§ Goal of the exercise: Look below for the line that has "volume: 27.6 Å³/atom". Set down the lines from there through the line that has "volume: 13.2 Å³/atom", exactly as written.

(Stored data)
Computed values

With PBE+D3(BJ), we obtain for InGaSeTe in R3m a lowest Γ-point phonon frequency excluding acoustic modes (imaginary reported as negative) of 42.79 1/cm.
Calculations on NiSnSb2 in R3m with SevenNet-0 (machine-learned potential) yield a lowest Γ-point phonon frequency excluding acoustic modes (imaginary reported as negative) of 34.18 1/cm.
With PET-OMat-S (machine-learned potential), we obtain for TiIrSi2 in P21/m a lowest Γ-point phonon frequency excluding acoustic modes (imaginary reported as negative) of 98.91 1/cm.
With PET-OMat-S+D3(BJ) (machine-learned potential), we obtain for HfSn2Se6 in C2/m a lowest Γ-point phonon frequency excluding acoustic modes (imaginary reported as negative) of 33.22 1/cm.
Calculations on Na4MgTe2Cl2 in I4/mmm with GGA-PBE yield a lowest Γ-point phonon frequency excluding acoustic modes (imaginary reported as negative) of 10.75 1/cm.
With SevenNet-l3i5+D3(BJ) (machine-learned potential), we obtain for SnZnSe2 in R3m a lowest Γ-point phonon frequency excluding acoustic modes (imaginary reported as negative) of 30.58 1/cm.
Calculations on CoCuSn2 in P-3m1 with PET-OMat-S (machine-learned potential) yield a lowest Γ-point phonon frequency excluding acoustic modes (imaginary reported as negative) of 127.7 1/cm.
Calculations on SnGe4C in P3m1 with PET-MAD-S 1.6 (machine-learned potential) yield a lowest Γ-point phonon frequency excluding acoustic modes (imaginary reported as negative) of 44.96 1/cm.
Calculations on KCuMnS2 in I-4m2 with MACE-MPA-0 (machine-learned potential) yield a lowest Γ-point phonon frequency excluding acoustic modes (imaginary reported as negative) of 40.59 1/cm.
Calculations on Ga4AlAs4Sb in Imm2 with GGA-PBE yield a lowest Γ-point phonon frequency excluding acoustic modes (imaginary reported as negative) of 47.96 1/cm.
Calculations on TaMo2 in Cmcm with MACE-MPA-0 (machine-learned potential) yield a lowest Γ-point phonon frequency excluding acoustic modes (imaginary reported as negative) of 117.3 1/cm.
Calculations on Cd4ZnTe5 in R3m with GGA-PBEsol yield a lowest Γ-point phonon frequency excluding acoustic modes (imaginary reported as negative) of 20.54 1/cm.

Simulation summary

[r²SCAN] YBiO4 (C2/c), on the lattice of LaBiO4: mean distance to the nearest neighbour = 2.147 Å, mean distance from the Y site to its 8 nearest neighbours = 2.508 Å
[r²SCAN] Al2Sr3O6 (I4/mmm, No. 139), ε_biax = +1.6% in the (001) plane, all other strains zero: mean distance to the nearest neighbour = 2.050 Å, shortest distance from O to its first shell of neighbours = 1.792 Å, longest distance from O to its first shell of neighbours = 1.941 Å
[r²SCAN] Y2MnRe3Al4C2 (Fmmm), on the lattice of Y2MnFe3Al4C2: mean distance to the nearest neighbour = 2.210 Å, mean distance from the Re site to its 2 nearest neighbours = 1.957 Å
[r²SCAN] ScTlF6 (R-3, No. 148), +3.6% strain along [0001], no Poisson relaxation: mean distance to the nearest neighbour = 2.043 Å, shortest distance from F to its first shell of neighbours = 2.024 Å, longest distance from F to its first shell of neighbours = 2.171 Å
[r²SCAN] Sc3GeTe2 (P-3m1, No. 164), in the unit cell of Y3GeTe2: mean distance to the nearest neighbour = 2.942 Å, mean distance from the Sc site to its 6 nearest neighbours = 3.060 Å
[r²SCAN] AlAs, ε_biax = +1% in the (111) plane, all other strains zero: mean distance to the nearest neighbour = 2.467 Å, shortest distance from Al to its first shell of neighbours = 2.467 Å, longest distance from Al to its first shell of neighbours = 2.477 Å
[GGA-PBEsol] AlPt2Ti (Fm-3m, No. 225), in the unit cell of TiCu2Al: mean distance to the nearest neighbour = 2.580 Å, mean distance from the Pt site to its 8 nearest neighbours = 2.580 Å
[r²SCAN] HgPb3Te4 (R3m, No. 160), in the unit cell of Cd3HgTe4: mean distance to the nearest neighbour = 2.969 Å, mean distance from the Pb site to its 4 nearest neighbours = 3.006 Å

Calculated properties

| Compound | Symmetry | Case | Method | Result | experiment |
|---|---|---|---|---|---|
| Co3Pd3GeSi2 | P-62m | double counting: fixed, bands: pbesol, kelvin: 600 | PBEsol+DMFT at 600 K with a fixed double counting | magnetic ions' share of the states at the poorer edge of the gap by DMFT, taken as 0 if there is no gap or a wide band sets it 0.00 % | - |
| Ba2(AsO4)F | P21/c | - | r2SCAN+rVV10 | volume 17.8 Å³ per atom | - |
| germanium (Ge) | I4_1/a | (110) facet | DFT (r2SCAN) | work function 4.65 eV | Ge (Fd-3m): work function = 4.62 eV (mean of literature values) |
| rock-salt MgSe | Fm-3m | (100) surface | DFT (r2SCAN) | surface energy 0.40 J/m² | - |
| LiSiBO4 | Pc | (10-3) surface | DFT (r2SCAN) | surface energy 1.13 J/m² | - |
| gamma′-Fe3PtN | - | (310) facet | DFT (r2SCAN) | work function 4.24 eV | - |
| iron silicide (Fe5Si3) | Cmmm | - | DFT (r2SCAN) | calculated band gap 0.00 eV | Fe5Si3 (P63/mcm): band gap = 0 eV (metallic, no gap) |
| clausthalite (lead monoselenide) | - | - | r2SCAN+rVV10 | bulk modulus 54 GPa | bulk modulus = 50 GPa |
| CsNa2YBi2 intermetallic | Pbcm | - | DFT (r2SCAN) | formation energy -0.72 eV per atom | - |
| Nb15Al3Sn2 intermetallic | P4_2/m | - | DFT (r2SCAN) | formation energy -0.23 eV per atom | - |
| osmium niobium oxide (OsNbO4) | I4_1md | - | DFT (r2SCAN) | net magnetic moment 0.00 μB per atom | - |
| cobalt monogermanide (CoGe) | P6_3mc | - | the learned potential PET-OMATPES, at its own relaxed structure and not DFT's | volume in a learned potential, at its own relaxed structure 12.93 Å³ per atom; formation energy in a learned potential, at its own relaxed structures 0.030 eV per atom; energy above rivals in a learned potential, at its own relaxed structures 135 meV per atom | - |
| MnWSiS6 | P-1 | - | r2SCAN+rVV10 | calculated least direct gap 0.40 eV | - |
| ludwigite-type Ni5SnO4(BO3)2 | Pnma | - | r2SCAN+U | density 5.63 g/cm³; energy above competing phases -23 meV/atom | - |
| zinc palladium scandium fluoride (ZnPdScF7) | P2_1/c | - | DFT (r2SCAN) | calculated band gap 2.09 eV | - |
| lithium cobalt fluoride (LiCoF4) | P2_1/c | - | DFT (r2SCAN) | volume 10.6 Å³ per atom | volume = 10.61 Å³/atom (diffraction) |
| yttrium(III) phosphate (YPO4) | Pnma | - | DFT (r2SCAN) | density 3.34 g/cm³; energy above competing phases 106 meV/atom; cohesive energy 6.34 eV/atom | YPO4 (xenotime (zircon type), I41/amd): density = 4.307 g/cm³ (299 K, X-ray diffraction) |
| Sr4Y2(Se2)(P2Se6)Se4 | P2_1 | - | DFT (r2SCAN) | formation energy -1.55 eV per atom | - |
| SrCaCrTiO6 | Pc | gap: own, wavelength: 589, thickness: 500 | r2SCAN+U | calculated height of the onset of absorption above the band gap 0.24 eV; calculated Kane energy of the transition across the least direct gap 0.00 eV; refractive index at 589 nm 2.71; birefringence at 589 nm 0.290 | - |
| MnCuBi intermetallic | P4/nmm | (001) facet | DFT (r2SCAN) | surface energy 0.28 J/m² | - |
| Mg5VO6 | P4/mmm | - | r2SCAN+U | shear modulus 130 GPa; Young's modulus 311 GPa | - |
| Fe3In intermetallic | Pm-3m | - | PBEsol+DMFT at 600 K with a fixed double counting | magnetic ions' share of the states at the poorer edge of the gap by DMFT, taken as 0 if there is no gap or a wide band sets it 0.00 %; mean lasting moment of the Fe atoms by DMFT 2.08 μB | - |
| magnesium cadmium antimonide (MgCdSb2) | R3m | - | r2SCAN+rVV10 | net magnetic moment 0.00 μB per atom | - |
| NaCuMnGeO4 | Pc | - | r2SCAN+U | formation energy -1.70 eV per atom | - |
Simulation summary

compound; case; theory; remark; segregation energy from its most stable site in bulk CuAl2 (negative if bound) (mean per solute atom) [eV]
O at the asymmetric 31° grain boundary (-5 -3 4)/(-3 2 1) in θ-CuAl2; lowest arrangement found, 3.63 solute atoms per nm²; RPBE; "not checked against measurements; the solute changed the boundary's structure"; -0.32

According to HSE06 hybrid DFT, the oxygen 1s core state in tetragonal vanadium(IV) oxide (VO$_{2}$) (P4/ncc) has an E$_{B}$ referred to the valence-band maximum (VBM) of 527.79 eV.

First-principles data

DFT-LDA run on monoclinic HfWZr2Si4 in No. 6 finished: density of states within about 0.2 eV of the Fermi level = 0.486 states/eV per atom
First-principles data

N5Nb3Ti2 in #166 (ε_biax = +0.5% in the (11-20) plane) was studied in GGA-PBE, where its calculated E_gap equals 0.00 eV.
- F-43m AlP(100) on P42/mmc PtS(101): r²SCAN+rVV10 work of separation 1.89 J m⁻², shortest distance across the interface 2.09 Å, interfacial dipole energy 0.31 eV
- TaN(100) [Fm-3m] covered by Ni<sub>3</sub>P(100) [I-4]: r²SCAN+rVV10 work of separation 3.31 J m⁻², shortest distance across the interface 1.91 Å, work function of Ni<sub>3</sub>P minus that of TaN 1.69 eV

Computed values

With PET-OMat-S (machine-learned potential), we obtain for HfTaNb₂O₈ in C2/m, #12 a softest optical mode frequency at q = 0 (negative if unstable) of -213.0 1/cm.

Calculations on TiCu₂Al in Pm-3m, #221 with PBEsol+DMFT yield a theoretical electronic band gap of 0.0 eV.

Calculations on C₆H₁₈AlCl₃N₂ in Pnma, #62 (-1% uniaxial strain parallel to [100]) with rVV10 yield an effective mass of electrons of 1.32 m_0.

Calculations on V6C3B in R3 with PET-OMAD-S (machine-learned potential) yield a softest optical mode frequency at q = 0 (negative if unstable) of 211.9 1/cm.

Calculations on CaS₂C₂O₆F₆ in R-3, #148 with HSE06+D3(BJ) yield a theoretical electronic band gap of 8.6 eV.

With DFT (r2SCAN), we obtain for YSi2 in C2/m an average DOS within approximately ±0.2 eV of the Fermi level of 0.208 states/eV per atom, a shear modulus (VRH average) of 59.98 GPa, an aggregate Young's modulus Y (VRH) of 148.2 GPa, a structural energy difference relative to the I41/amd form of -22.25 meV/atom, a polycrystalline Poisson's ratio ν (Hill average) of 0.235 and a longitudinal wave velocity of the polycrystalline aggregate of 6.538 km s⁻¹.

With AK13, we obtain for Tl₃TeO₃F₃ in R3, #146 an effective mass of electrons of 0.75 m_0.

With DFT (r2SCAN), we obtain for C₁₈H₈N₄O₂ in C2/m, #12 (under an applied pressure of 2 GPa) a reciprocal of the direction-averaged inverse hole effective mass of 1.693 m_0.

## PtNiO2, thin film exposing the (11-20) face, about 7 Å thick (on the ordered crystal's own axes), with Hg for the outermost Ni
HSE06 results
calculated VBM–CBM gap: 0.0 eV

## Ca3PdIn3Sn2 [P-62m], (10-10) surface, 6.5 Å film
BEEF-vdW results
calculated VBM–CBM gap: 0.0 eV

Calculated properties

We ran CHGNet 0.3.0 (machine-learned potential) on ε-Ag₃Sn [Pmmn] (+0.8% (010) biaxial strain) and found that its volume is 20 Å³ per atom. Measurements on unstrained Ag3Sn (Pmmn) find a volume of 18.49 Å³/atom (diffraction).

When ordered Ta₀.₄Nb₀.₆N [R3̄m] (under 5 GPa pressure) is calculated with PET-MAD-S 1.6 (machine-learned potential), the volume is 11 Å³ per atom.

When ordered Sc₀.₅Al₀.₅N [P3m1] is calculated with PET-MAD-S 1.6+D3(BJ) (machine-learned potential), the volume is 12 Å³ per atom.

When V₂Al₅ [P4/mbm] (uniaxial [100] strain of +0.5%) is calculated with DFT-PBEsol, the volume is 16 Å³ per atom.

When CoFe [P2₁/m] is calculated with DFT-PBEsol, the volume is 11 Å³ per atom. In experiments on CoFe (Pm-3m), the volume is 11.66 Å³/atom (diffraction).

We ran DFT-PBEsol on AlBNP [R3m] and found that its volume is 11 Å³ per atom.

We ran MACE-MPA-0 (machine-learned potential) on Ga2Al4PAs5 [Cm] and found that its volume is 23 Å³ per atom.

When Rh₅B₄ [P6₃/mmc] (under 15 GPa pressure) is calculated with DFT-r2SCAN, the volume is 10 Å³ per atom. Measurements on Rh5B4 (P63/mmc) at ambient pressure find a volume of 10.72 Å³/atom (diffraction).

We ran DFT-PBEsol on K₂Zn₆O₇ [P4₂/mnm] (-1.5% (100) biaxial strain) and found that its volume is 13 Å³ per atom. Measurements on unstrained K2Zn6O7 (P42nm) find a volume of 13.20 Å³/atom (diffraction).

When 2H-MoTe2 [P63/mmc] (at 1 GPa) is calculated with rev-vdW-DF2, the volume is 25 Å³ per atom. As measured, MoTe2 (P63/mmc) at ambient pressure has a volume of 24.96 Å³/atom (diffraction).

When GeSiC2 [R3m] is calculated with optB88-vdW, the volume is 12 Å³ per atom.

When CuSbCl4 [P2/m] is calculated with vdW-DF2, the volume is 26 Å³ per atom.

r²SCAN+D3(BJ) predicts that a neutral arsenic vacancy (site 1 of 2) in trigonal Ga6PAs5 (P31m, #157) (36-atom cell, from the pure elements) (remark: doubtful) has a formation energy E_f of 3.5 eV.
r2SCAN meta-GGA predicts that a (10-10) film of Sc3Ru2NiSn3 (about 13 Å thick (on the ordered crystal's own axes)) has an E_vac − EF of 3.9 eV.
SG4 gives the monoclinic SrRhBi(010) surface (P21/m, #11) (9.0 Å film) an E_vac − EF of 3.7 eV.
DFT-LDA predicts that the monoclinic CuIn2Se3Cl(010) surface (Cm, #8) (8.2 Å film) has an ionization potential of 5.0 eV.
vdW-DF-cx gives orthorhombic Sc4TeSe (Cmcm, #63) a N(E) within ~0.4 eV of EF of 0.894 states/eV per atom.
r2SCAN meta-GGA predicts that the rhombohedral Sc4Zn3Al(11-20) surface (R-3m, #166) (11.7 Å film) has a surface energy γ of 1.5 J/m^2.
TM gives the orthorhombic perovskite YScO3(001) surface (10.8 Å film) an ionization potential of 5.6 eV.
r2SCAN meta-GGA predicts that monoclinic PtAg2 (P2/m, #10) has a cell volume per atom of 16 Å³ per atom.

(NH4)3Ga2(PO4)3 [#15]
functional: DFT (r2SCAN)
volume: 9.1 Å³/atom

AuF5 [#15]
functional: r2SCAN+rVV10
volume: 13.6 Å³/atom
experimental value: AuF5 (Pnma): volume = 14.22 Å³/atom (diffraction)

rocksalt ScO
functional: DFT (r2SCAN)
volume: 11.0 Å³/atom

Pb2Sb2S5 [Pnma]
functional: r2SCAN+rVV10
volume: 25.1 Å³/atom

Li3Sc3SnGe2 [#189]
functional: DFT (r2SCAN)
volume: 18.2 Å³/atom

Ta2Co3 [#43]
functional: DFT (r2SCAN)
volume: 13.1 Å³/atom

Pt2Cu5Ga [#55]
functional: DFT (r2SCAN)
volume: 12.8 Å³/atom

BaSr2Eu2Cl10 [I4/mmm]
functional: r2SCAN+rVV10
volume: 28.6 Å³/atom

Hg3CrSe2F6 [#164]
functional: r2SCAN+U+rVV10
volume: 18.4 Å³/atom

Ho5Sb3 [P63/mcm]
functional: r2SCAN+rVV10
volume: 26.4 Å³/atom

La4Hf3O12 [#2]
functional: DFT (r2SCAN)
volume: 14.6 Å³/atom

Y5Ir2Zn [#140]
functional: DFT (r2SCAN)
volume: 24.7 Å³/atom

Dy(IO3)3·2H2O [#2]
functional: r2SCAN+rVV10
volume: 12.3 Å³/atom
experimental value: volume = 13.26 Å³/atom (293 K, diffraction)

Na2U3Po6 [#12]
functional: r2SCAN+rVV10
volume: 36.7 Å³/atom

Zr2FeAu [P4/mmm]
functional: DFT (r2SCAN)
volume: 18.4 Å³/atom

AgScSnTe3 [#11]
functional: r2SCAN+rVV10
volume: 27.9 Å³/atom

Zn2Ga8Sn [#65]
functional: DFT (r2SCAN)
volume: 20.1 Å³/atom

K7O2Cl3 [#139]
functional: r2SCAN+rVV10
volume: 27.6 Å³/atom

Ir2ZrAl [#123]
functional: DFT (r2SCAN)
volume: 15.5 Å³/atom

Mg16CrAl12 [R3m]
functional: DFT (r2SCAN)
volume: 19.5 Å³/atom

CuAu2F12 [#15]
functional: DFT (r2SCAN)
volume: 12.8 Å³/atom

Eu3P3N7 [#13]
functional: DFT (r2SCAN)
volume: 13.2 Å³/atom

RbLiPtCl6 [P312]
functional: r2SCAN+rVV10
volume: 27.7 Å³/atom

Li2UTi2Se6 [#12]
functional: DFT (r2SCAN)
volume: 22.3 Å³/atom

W2Co3Rh3 in Amm2 was studied in r²SCAN, where its nearest neighbours (W–Co) equals 2.57 Å, its nearest neighbours (W–Rh) equals 2.58 Å and its nearest neighbours (Co–Rh) equals 2.60 Å.

Within r²SCAN, RbSrOs2O8 in C2/m, no. 12 is found to have a nearest neighbours (Os–O) of 1.74 Å, a nearest neighbours (Sr–O) of 2.50 Å and a nearest neighbours (Rb–O) of 2.89 Å.

Cs4Hg2PbSn in Amm2, no. 38 was studied in r²SCAN, where its nearest neighbours (Hg–Sn) equals 2.78 Å, its nearest neighbours (Hg–Pb) equals 2.85 Å and its nearest neighbours (Cs–Hg) equals 3.93 Å.

Na2LiNpO4 in P2/m, no. 10 was studied in r2SCAN+U, where its nearest neighbours (Np–O) equals 1.97 Å, its nearest neighbours (Li–O) equals 2.05 Å and its nearest neighbours (Na–O) equals 2.34 Å.

Within r²SCAN, YRh2Bi in P4/mmm, no. 123 is found to have a nearest neighbours (Rh–Bi) of 2.94 Å and a nearest neighbours (Y–Rh) of 2.94 Å.

Within r²SCAN, CaAl2GeO6 in R-3, no. 148 is found to have a nearest neighbours (Al–O) of 1.86 Å, a nearest neighbours (Ge–O) of 1.90 Å and a nearest neighbours (Ca–O) of 2.38 Å.

Ba3Pt2 in R-3c, no. 167 was studied in r²SCAN, where its nearest neighbours (Ba–Pt) equals 3.16 Å.

Sc2AgZn3 in Pmm2 was studied in r²SCAN, where its nearest neighbours (Zn–Zn) equals 2.49 Å, its nearest neighbours (Ag–Zn) equals 2.57 Å and its nearest neighbours (Sc–Zn) equals 2.95 Å.

La8Bi3As3 in C2 was studied in r2SCAN+rVV10, where its nearest neighbours (La–As) equals 2.99 Å and its nearest neighbours (La–Bi) equals 3.23 Å.

FeAl2 in Cmcm, no. 63 was studied in r²SCAN, where its nearest neighbours (Fe–Al) equals 2.52 Å and its nearest neighbours (Al–Al) equals 2.58 Å.

Within r2SCAN+rVV10, Sr2HgSbP in Cmc21, no. 36 is found to have a nearest neighbours (Hg–P) of 2.68 Å, a nearest neighbours (Sr–P) of 2.97 Å and a nearest neighbours (Hg–Sb) of 3.00 Å.

Sc2CrIrO8 in Cmmm was studied in r²SCAN, where its nearest neighbours (Cr–O) equals 1.82 Å, its nearest neighbours (Ir–O) equals 1.88 Å and its nearest neighbours (Sc–O) equals 2.07 Å.

Ca2PtGa10 in I4/mmm was studied in r²SCAN, where its nearest neighbours (Ga–Ga) equals 2.44 Å, its nearest neighbours (Pt–Ga) equals 2.57 Å and its nearest neighbours (Ca–Ga) equals 3.20 Å.

Ba2Cu(OH)6 in P21/c was studied in r²SCAN, where its nearest neighbours (O–H) equals 0.97 Å, its nearest neighbours (Cu–O) equals 1.95 Å and its nearest neighbours (Ba–O) equals 2.66 Å.

Within r²SCAN, ScPdAuGa in F-43m is found to have a nearest neighbours (Pd–Ga) of 2.79 Å, a nearest neighbours (Sc–Au) of 2.79 Å and a nearest neighbours (Sc–Pd) of 2.79 Å.

Within r²SCAN, Ni4Zn3In in R-3m, no. 166 is found to have a nearest neighbours (Ni–Zn) of 2.43 Å and a nearest neighbours (Ni–In) of 2.57 Å.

## V2NbO6 (space group No. 63)
r2SCAN+U results
V/N: 14.0 Å^3/atom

§ Answer:
volume: 27.6 Å³/atom

Ir2ZrAl [#123]
functional: DFT (r2SCAN)
volume: 15.5 Å³/atom

Mg16CrAl12 [R3m]
functional: DFT (r2SCAN)
volume: 19.5 Å³/atom

CuAu2F12 [#15]
functional: DFT (r2SCAN)
volume: 12.8 Å³/atom

Eu3P3N7 [#13]
functional: DFT (r2SCAN)
volume: 13.2 Å³/atom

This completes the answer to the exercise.